OKAY, I have been far too lazy in reporting back various experiences with clients as I discuss SOA. Very recently on a cold day and snowy in Michigan I met with a client who was singularly focused on what to do next. As I would mention motivations and rationales, he would politely communicate that we are convinced on the value and benefits of SOA we simply want to know how to get started or stated differently what have successful clients done to get stated.
So armed with that I articulated that there are different entry points and ways to get started but which one you select often depends on what will work in your culture (that is, your maturity in various aspects of software engineering), your appetite for change, funding models and of equal importance your business goals or motivations.
So I explained the six motivations should be understood so that we can determine the business value desired. That is, it is ill advised to pursue SOA as an end goal instead we pursue SOA as a software engineering best practice, as part of an enterprise architecture approach, part of an IT strategy or as part of a transformational effort (more on this in the future).
Six motivations must be understood because each will cause a different set of actions:
1. Flexibility2. Improved business process (e.g., cycle times, optimization, etc.)3. Revenue increase4. Cost reduction5. Risk and compliance6. Integration So if flexibility is to be something other than a platitude versus a durable statement that has a business and IT impact then one must be specific as to how they will know they have achieved flexibility when it occurs.
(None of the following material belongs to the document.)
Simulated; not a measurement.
{"formula": "Rh7Bi4S4", "space_group": "C2/m", "property": "barrier to an atom's migration", "of": {"atom": "S", "mechanism": "vacancy", "path": "the easiest that leads in all three directions"}, "method": {"name": "r²SCAN in a supercell, on paths from nudged elastic bands in the learned potential PET-MAD", "program": "The DFT code, with UPET 0.3.1 and ASE 3.30 for the paths", "known_error": ""}, "notes": ["The barrier is the least energy, above the lowest form of one isolated vacancy, at which the hops that were found join into one network in three directions. The energy to make the vacancy, its binding to other defects, and zero-point motion are left out.", "The supercell has 60 atoms and repeats every 11.2 Å, with the crystal's lattice held. The vacancy is neutral, since the crystal is a metal.", "The potential's own figures and the size corrections come from structures that the learned potential PET-MAD relaxed and DFT didn't. The potential was trained on r²SCAN.", "Each energy has its own size correction, for the strain between the defect and its periodic copies, which the potential finds in a cell of 300 atoms.", "The search follows a limited number of forms and hops, and can miss a lower path.", "Fixed settings of the search for hops, unless a run says otherwise: BFGS relaxes the defect's forms to 0.015 eV/Å or for 150 steps, whichever comes first. Each hop is first relaxed halfway along, in up to 5 of the roomiest ways past the atoms in between. Only hops that may bear on a barrier, and a few more, get a band, by one of those ways. Another way gets one only if its middle lies below that band's top, so a lower way can be missed. A band starts with 5 to 9 images between its ends, and has springs of 1 eV/Å² and the improved tangent. FIRE moves it to 0.3 eV/Å or for 25 steps, and then, with its top image climbing and looser limits for the others, to 0.04 eV/Å or for 80 steps. A band that passes a resting place is split there. A top image that hasn't settled is then moved on its own, by BFGS. A hop is given up if its ends relax to other places, if over 0.12 eV/Å is left on its top image, or if an atom jumps over 2.2 Å between images. In a larger cell BFGS relaxes each form and saddle to 0.01 eV/Å or for 110 steps, with a saddle kept from moving along its unstable mode, or along its band if none is found. It counts as lost there if its fastest atom's distance to one of its 4 nearest neighbours changes by over 0.3 Å. Any band still running 120 minutes into the search is stopped, and so is any relaxation at 180 minutes.", "Fixed settings of the denser bands in PET-MAD: up to 12 hops that still have no saddle, and may decide the easiest path or the barrier that was asked for, get such bands from two starts, and keep the lower. Those have 7 to 35 images between their ends, whatever number the run has set, and springs of 5 eV/Å². FIRE moves them whole for up to 250 steps, and only then do their top images climb, by BFGS. They are given up 220 minutes into the search, and in this potential the search's other two limits on time are 180 minutes longer than usual.", "Fixed settings of DFT's correction of a hop: it takes up to 10 quasi-Newton steps, which start from the potential's force constants and move no atom over 0.2 Å. They end once the next is predicted to change the energy by under 0.02 eV, or 0.06 after the last that is allowed, and that change is added. A saddle whose first forces reach 0.15 eV/Å (rms) is also tested by a step off it, if any step is left.", "The values leave out spin–orbit coupling."], "caution": "Some of these results are doubtful; see the notes after them.", "values": {"barrier_in_all_three_directions_eV": 3.41, "hops_calculated_in_DFT": [{"between": "two S sites", "length_Å": 4.63, "direction": "along c", "saddle_above_the_lowest_form_eV": 2.59}, {"between": "two S sites", "length_Å": 4.74, "saddle_above_the_lowest_form_eV": 3.41}], "neighbours_of_the_moving_atom": {"at_the_limiting_saddle": "2 Rh at 2.66 to 2.70 Å and 4 Bi at 2.80 to 2.91 Å", "nearest_other_atom_there": "Rh at 3.31 Å", "nearest_Rh_there_had_they_not_moved": "2.90 Å", "nearest_Rh_when_it_is_on_its_lattice_site": "4 at 2.32 to 2.36 Å"}, "size_correction_in_the_barrier_eV": 0.01, "by_the_learned_potential_alone": {"barrier_in_all_three_directions_eV": 3.27, "energies_along_the_limiting_hop_without_size_correction_eV": [0.0, 0.37, 1.12, 2.17, 3.01, 3.26, 2.86, 1.92, 0.99, 0.28, 0.02], "limiting_hop_bows_by_Å": 0.2}}, "structure": {"cell": {"a": 11.505, "b": 7.973, "c": 7.903, "beta": 127.24}, "sites": [["Rh", "2a", 0, 0, 0], ["Rh", "4f", 0.25, 0.25, 0.5], ["Rh", "4h", 0, 0.1888, 0.5], ["Rh", "4i", 0.4763, 0, 0.1574], ["Bi", "4i", 0.247, 0, 0.7507], ["Bi", "4i", 0.3097, 0, 0.3061], ["S", "8j", 0.0063, 0.2125, 0.2124]], "relaxed_in": "r²SCAN", "starting_structure": "a calculated one from the Materials Cloud three-dimensional crystals database, as copied in the data set Massive Atomic Diversity"}, "ground_state": {"method": "r²SCAN", "program": "dft", "energy_above_hull_meV_per_atom": 8, "magnetic_order": "none"}, "notes_on_the_results": {"notes": ["The path also needs 2 other kinds of hop, with lower saddles, which this calculation left to the potential.", "On the potential's vacancy and saddle, r²SCAN found forces of 0.12 eV/Å (rms). Relaxing them in r²SCAN moved atoms by up to 0.16 Å. That took 2 steps for the vacancy and 2 steps for the saddle.", "Of 14 candidate hops, the potential has a finished band for 12. The search dropped 1 of the 14 beforehand, for lying over about 5 eV halfway or for sliding to another resting place. With no correction for the cell's size, it has the limiting hop's top at 3.26 eV. The lowest hops that this calculation left to the potential are one of 3.27 Å along c, with its top at 1.29 eV; one of 3.39 Å along b, at 1.50 eV; one of 4.58 Å along b, at 2.84 eV. Those with no finished band include one of 6.39 Å, whose roughly relaxed middle lies at 4.30 eV (though its saddle is probably over 4.60).", "The easiest path, which crosses the crystal along c, takes 2.80 eV without a size correction, by a calculation that rests partly on structures which only the potential relaxed.", "The potential's own barrier is rough, as any over 3 eV is, since a potential learns few cells that are so squeezed.", "In the supercell the potential has 2.94 eV for the saddle that limits its own easiest path, and on the same structures, with no atom moved, a second potential, PET-OMat, has 2.67 eV."]}, "run_times": {"this_property": ["The learned potential PET-MAD, relaxations and nudged elastic bands for a vacancy's hops, then single points of the smaller cell in PET-OMat (59 atoms, at least 12 paths, minima and saddles relaxed again with 299 atoms): 95 min on 16 vCPUs (AMD EPYC).", "The learned potential PET-MAD, finite-difference Hessian to precondition DFT's steps, 3 runs (59 atoms): 38 to 42 s each on 4 vCPUs (Intel Xeon), summing to 2.0 min.", "r²SCAN single point, 10 runs (59 atoms, 60 k-points): 2.0 to 5.0 min each on 16 vCPUs (AMD EPYC), summing to 26 min.", "Together these used 32 vCPU-hours."]}}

Does flexibility include reuse? When we look at the SOA solution stack which (see http://www.ibm.com/developerworks/library/ar-archtemp/) which describes various layers in any SOA solution, we see potential reuse at several stages: services sharing, infrastructure sharing, etc. If flexibility is a motivation then we are embarking on a journey, an endeavor that will not be complete with one project but something that will require a program. It requires we address IT and SOA governance.
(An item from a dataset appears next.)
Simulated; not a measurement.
{"formula": "YBO3", "space_group": "C2/c", "property": "Seebeck coefficient against doping and temperature", "of": {"carriers": "electrons"}, "method": {"name": "Boltzmann equation at a constant relaxation time, on r²SCAN's bands with spin–orbit coupling", "program": "The DFT code and BoltzTraP2 26.3.1", "known_error": "In our only tests with gaps over 1 eV in r²SCAN, on three oxides and TiCoSb, whose gaps reach 2.2 eV, it fell short of all 14 measured coefficients, typically by a third."}, "notes": ["BoltzTraP2 interpolated the bands from 273 k-points that symmetry leaves distinct, and misses further points near the edges by about 2 meV.", "Each mass is that of one parabolic band with as many electrons and the same conductivity or Seebeck coefficient.", "The values without an axis are for grains of all orientations side by side. In so low a symmetry the axes are the conductivity's principal ones, which are found anew at each doping and temperature.", "While one sign of carrier conducts, the coefficient depends on how the relaxation time changes with energy, and not on its length. The second set of values has scattering in proportion to the density of states, which in doped crystals missed measurements by more, nearly always falling short, and sometimes had the wrong sign.", "Doping only moves the Fermi level in the static crystal's bands, which is crude at 10²¹ per cm³. Phonon drag and polarons are left out, and whether the crystal can be so doped or so heated isn't calculated.", "The remaining notes are on the crystal's structure and ground state.", "The gap in r²SCAN is typically 20 to 30% too narrow, by our tests."], "caution": "Some of these results are doubtful; see the notes after them.", "values": {"net_doping_per_cm3": [1e+18, 1e+19, 1e+20, 1e+21], "seebeck_coefficient_microvolt_per_K": {"300 K": [-644, -447, -257, -91], "600 K": [-736, -538, -341, -155], "900 K": [-784, -585, -388, -196]}, "seebeck_coefficient_with_scattering_by_density_of_states_microvolt_per_K": {"300 K": [-545, -349, -171, -52], "600 K": [-664, -466, -272, -102], "900 K": [-724, -526, -329, -144]}, "seebeck_coefficient_by_axis_microvolt_per_K": {"best conducting": {"300 K": [-646, -449, -258, -89], "600 K": [-732, -534, -337, -149], "900 K": [-779, -580, -383, -190]}, "second": {"300 K": [-631, -434, -245, -89], "600 K": [-732, -534, -338, -156], "900 K": [-784, -585, -388, -197]}, "third": {"300 K": [-665, -467, -273, -97], "600 K": [-748, -550, -353, -165], "900 K": [-793, -595, -397, -204]}}, "conductivity_over_relaxation_time_1e18_per_ohm_m_s": {"300 K": [0.016, 0.16, 1.6, 13], "600 K": [0.013, 0.13, 1.2, 11], "900 K": [0.01, 0.1, 0.99, 9.0]}, "conductivity_over_relaxation_time_by_axis_1e18_per_ohm_m_s": {"best conducting": {"300 K": [0.022, 0.22, 2.2, 18], "600 K": [0.017, 0.17, 1.7, 15], "900 K": [0.014, 0.14, 1.3, 12]}, "second": {"300 K": [0.016, 0.16, 1.6, 12], "600 K": [0.012, 0.12, 1.2, 10], "900 K": [0.0096, 0.096, 0.95, 8.6]}, "third": {"300 K": [0.0094, 0.094, 0.96, 8.9], "600 K": [0.0084, 0.084, 0.83, 7.6], "900 K": [0.0071, 0.071, 0.7, 6.5]}}, "fermi_level_above_the_conduction_band_bottom_eV": {"300 K": [-0.12, -0.06, 0.0, 0.1], "600 K": [-0.31, -0.19, -0.07, 0.07], "900 K": [-0.53, -0.35, -0.17, 0.03]}, "conductivity_mass_in_electron_masses": {"300 K": [1.8, 1.8, 1.8, 2.1], "600 K": [2.2, 2.2, 2.3, 2.6], "900 K": [2.8, 2.8, 2.8, 3.1]}, "seebeck_mass_in_electron_masses": {"300 K": [3.2, 3.2, 3.3, 3.2], "600 K": [3.3, 3.3, 3.3, 3.2], "900 K": [3.2, 3.2, 3.2, 3.1]}, "highest_power_factor_over_relaxation_time_1e10_W_per_m_K2_s": {"300 K": 14, "600 K": 26, "900 K": 35}, "doping_at_that_power_factor_per_cm3": {"300 K": 4e+20, "600 K": 8e+20, "900 K": 1e+21}, "seebeck_coefficient_at_that_power_factor_microvolt_per_K": {"300 K": -156, "600 K": -169, "900 K": -196}, "gap_of_these_bands_eV": 5.98}, "structure": {"cell": {"a": 11.325, "b": 6.55, "c": 9.562, "beta": 112.83}, "sites": [["Y", "4c", 0.25, 0.25, 0], ["Y", "8f", 0.0856, 0.2438, 0.4993], ["B", "4e", 0, 0.8235, 0.25], ["B", "8f", 0.1197, 0.4626, 0.2468], ["O", "4e", 0, 0.3662, 0.25], ["O", "8f", 0.0482, 0.0667, 0.8915], ["O", "8f", 0.1078, 0.309, 0.748], ["O", "8f", 0.1256, 0.4083, 0.1029], ["O", "8f", 0.2222, 0.4075, 0.388]], "relaxed_in": "r²SCAN", "starting_structure": "a calculated one from the Open Quantum Materials Database"}, "ground_state": {"method": "r²SCAN", "program": "dft", "energy_above_hull_meV_per_atom": 0, "magnetic_order": "none"}, "notes_on_the_results": {"notes": ["The bands have a gap of 5.98 eV, against a gap of 5.98 eV without spin–orbit coupling.", "Within 0.3 eV of their bottom, the conduction bands have minima at the zone-boundary point k = (1, 0, 0) (one valley), at the zone-boundary point k = (0.5, 0.5, −0.5) (2 valleys, 0.03 eV higher), at a point near k = (0.13, 0.68, −0.21) (4 valleys, 0.18 eV higher) and at a point near k = (0.97, 0.25, −0.33) (4 valleys, 0.28 eV higher). Here k is in the reciprocal axes of the conventional cell. Valleys with a barrier of under 15 meV between them count as one.", "The highest power factor is sought among the dopings of 10¹⁷ to 10²¹ per cm³ that give the coefficient the carriers' own sign, and leave the Fermi level within 0.5 eV of the gap. At 900 K it is still rising at one of those limits."]}, "run_times": {"this_property": ["r²SCAN+SOC single point with band energies, 4 runs (30 atoms, 30 k-points): from 35 s (bands at 46 k-points) to 82 s (bands at 120 k-points) on 16 vCPUs, summing to 3.5 min.", "BoltzTraP2, band interpolation and Boltzmann transport (30 atoms, 27 bands, 273 irreducible k-points): 13 s on 4 vCPUs (AMD EPYC).", "BoltzTraP2, band interpolation and search for valleys (30 atoms, 27 bands, 273 irreducible k-points): 3 s on 4 vCPUs (AMD EPYC).", "Together these used 57 vCPU-minutes."]}}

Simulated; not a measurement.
{"formula": "BaTe", "space_group": "Pm-3m", "property": "surface energy and band edges", "of": {"face": "(3 2 1)", "termination": "half a plane of BaTe, with BaTe at 1.13 Å beneath it as cut"}, "method": {"name": "r²SCAN+rVV10 on a slab", "program": "dft"}, "notes": ["The cut leaves half of one plane on each side, and a face that ends in a whole plane can have very different values.", "The cut breaks 18.1 Ba–Te (3.65 Å) bonds per nm², for the two new faces together.", "The slab is bare and stoichiometric. A learned potential (PET-OMat) chose its cut and starting positions, from which r²SCAN+rVV10 relaxed it, with its middle held.", "The values leave out spin–orbit coupling.", "The remaining notes are on the crystal's structure and ground state.", "A real form can lie above another if it is made at high pressure or temperature. DFT can also misrank two forms, as r²SCAN puts rutile above anatase, and hcp Co above bcc.", "Without spin–orbit coupling, a narrow gap in r²SCAN+rVV10 of a compound of Sb, Te, Hg or Tl can be too wide as well as too narrow."], "caution": "Some of these results are doubtful; see the notes after them.", "values": {"surface_energy_J_per_m2": null, "ionisation_energy_eV": null, "electron_affinity_eV": null}, "structure": {"cell": {"a": 4.211}, "sites": [["Ba", "1a", 0, 0, 0], ["Te", "1b", 0.5, 0.5, 0.5]], "relaxed_in": "r²SCAN+rVV10", "starting_structure": "a calculated one from the Materials Project", "slab": {"atoms": 76, "thickness_A": 21.4, "surface_cell": {"a": 7.29, "b": 18.35, "gamma": 97.6}}}, "ground_state": {"method": "r²SCAN+rVV10", "program": "dft", "energy_above_hull_meV_per_atom": 140, "magnetic_order": "none"}, "notes_on_the_results": {"notes": ["More than 3.5 Å below the face, neighbouring atoms move 0.6 Å against each other as the slab relaxes, so it may no longer be a piece of this crystal. So its figures are unreliable, and none is given as a value.", "The remaining notes are on the crystal's structure and ground state.", "The crystal lies 140 meV per atom above another structure of this formula, a measured one (COD 9008602) in space group Fm-3m."], "on_the_method": {"known_error": "None applies, since it gives no value."}}, "run_times": {"this_property": ["The learned potential PET-OMat, first guess at the structure, which DFT may not use (2 atoms): 10 s on 4 vCPUs (AMD EPYC).", "The learned potential PET-OMat, screening and relaxations of candidate slabs, 3 runs (at most 128 atoms): from 19 s (1 face) to 55 s (8 faces) on 16 vCPUs, summing to 96 s.", "r²SCAN+rVV10 relaxation in a fixed cell (28 atoms, 6 k-points, cell with vacuum, 4 steps): 96 s on 4 vCPUs (Intel Xeon Platinum 8259CL).", "r²SCAN+rVV10 single point, 3 runs: from 6 s (2 atoms, 198 k-points) to 38 s (28 atoms, 9 k-points, cell with vacuum) on 4 vCPUs (Intel Xeon), summing to 56 s.", "r²SCAN+rVV10 relaxation in a fixed cell, 6 runs (cell with vacuum): from 10 s (14 atoms, 24 k-points, 2 steps) to 2.5 min (76 atoms, 3 k-points, 10 steps) on 16 vCPUs (AMD EPYC), summing to 4.4 min.", "r²SCAN+rVV10 relaxation in a fixed cell (10 atoms, 12 k-points, cell with vacuum, 5 steps): 19 s on 4 vCPUs (AMD EPYC).", "r²SCAN+rVV10 single point, 4 runs (cell with vacuum): from 11 s (28 atoms, 4 k-points) to 65 s (76 atoms, 6 k-points) on 16 vCPUs (AMD EPYC), summing to 2.4 min.", "r²SCAN+rVV10 single point, 8 runs: from 7 s (4 atoms, 96 k-points) to 42 s (24 atoms, 16 k-points, cell with vacuum) on 4 vCPUs (AMD EPYC), summing to 2.4 min.", "r²SCAN+rVV10 single point with band energies, 4 runs (cell with vacuum): from 17 s (14 atoms, 35 k-points, bands at 33 k-points) to 3.1 min (76 atoms, 6 k-points, bands at 11 k-points) on 16 vCPUs, summing to 5.6 min.", "r²SCAN+rVV10 single point with band energies, 2 runs (2 atoms, bands at 1 k-point): 4 s (256 k-points) and 4 s (5×5×5 k-mesh) on 4 vCPUs (AMD EPYC).", "HSE06 single point (2 atoms, 256 k-points): 12 s on 16 vCPUs (AMD EPYC).", "HSE06 single point, 3 runs (cell with vacuum): from 17 s (10 atoms, 12 k-points) to 45 s (28 atoms, 4 k-points) on 16 vCPUs (AMD EPYC), summing to 88 s.", "Together these used 4.5 vCPU-hours.", "These runs were for 4 cuts of its faces together."]}}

Improving the business process that involves 3rd party suppliers is an often seen motivation. Typically this involves extranets and is focused on using Web services as both an enabling standard and technology.
For some companies we see a desire to take their legacy assets (e.g., telephony functionality or reservation system) and make this functionality (i.e., services) available for 3rd party application providers or other consumers who build composite applications or sell the services as a part of their capability, resulting in a new revenue stream for the service provider.
Cost reduction often cannot be fully achieved without reuse of services. So often we are looking at using shared services as a way of retiring applications thereby reducing the total cost of ownership of the portfolio. In many cases one can achieve this goal without SOA, but at some point SOA may be necessary as the approach for re-structuring parts of the application and IT portfolio.
Risk and compliance can sometimes translate to exposing services to expose aggregated data or the orchestration of services in a workflow to address compliance.
Integration is a primary motivator for many organizations looking to adopt SOA. Integration has its own obvious benefits but in addition, the choice of applying SOA to integration also inevitably requires the organization decide if this will be a technology implementation or a transformational implementation. Organizations choosing the technology implementation may falsely conclude that they will achieve SOA benefits of reuse simply with the implementation of the technology where in reality they have solely remedied an integration issue. Getting the infrastructure to be shared (i.e. reused) across multiple lines of business (i.e. consumers) requires addressing more than tecnology, organization change management issues become apparent as an example.
SOA is not binary, there are different types of implementation, solutions and motivations. If one does not clearly define the motivation then its quite likely the result will not be met and SOA benefits will become another of IT broken promises.
So how do organizations get started? Of course the devil is in the details, but we have seen five entry points:
1. Technology. Examples are where the organization adopts one or more Web services standards or a product in the context of a sandbox to introduce the technology into the organization. Often there is also a project which can take advantage of the technology. This could also be the introduction of information as a service. For example, the aggregation of data from multiple sources might be best achieved using a service.
2. Business process management. In this example, the focus could be on improving or optimizing or developing automation for one or more business processes.
3. Connectivity. Integrating services across multiple applications inside and outside the enterprise for one or more defined business objectives
4. IT transformation. In some cases organizations have a "burning platform" which means that the technology or the application in its current state will not be able to meet foreseen business requirements presently and in the foreseeable future. Or the problem could be that IT requires a major improvement in its application delivery capabilities or it could simply be that IT costs have spiraled to unacceptable levels dictating IT simplification, IT optimization and other changes. Within this entry point multiple business motivations may be at play. Organizations could be trying to do more for less where they then examine how to increase the amount of reuse.
5. Business transformation. This is a case where due to regulatory changes, a public embarrassment, lack of sticky customers, changes of business models or whatever the business motivation, there is a need to do business and It transformation in parallel. Often this focuses attention on specific business scenarios that require addressing whether its people centered or process centered.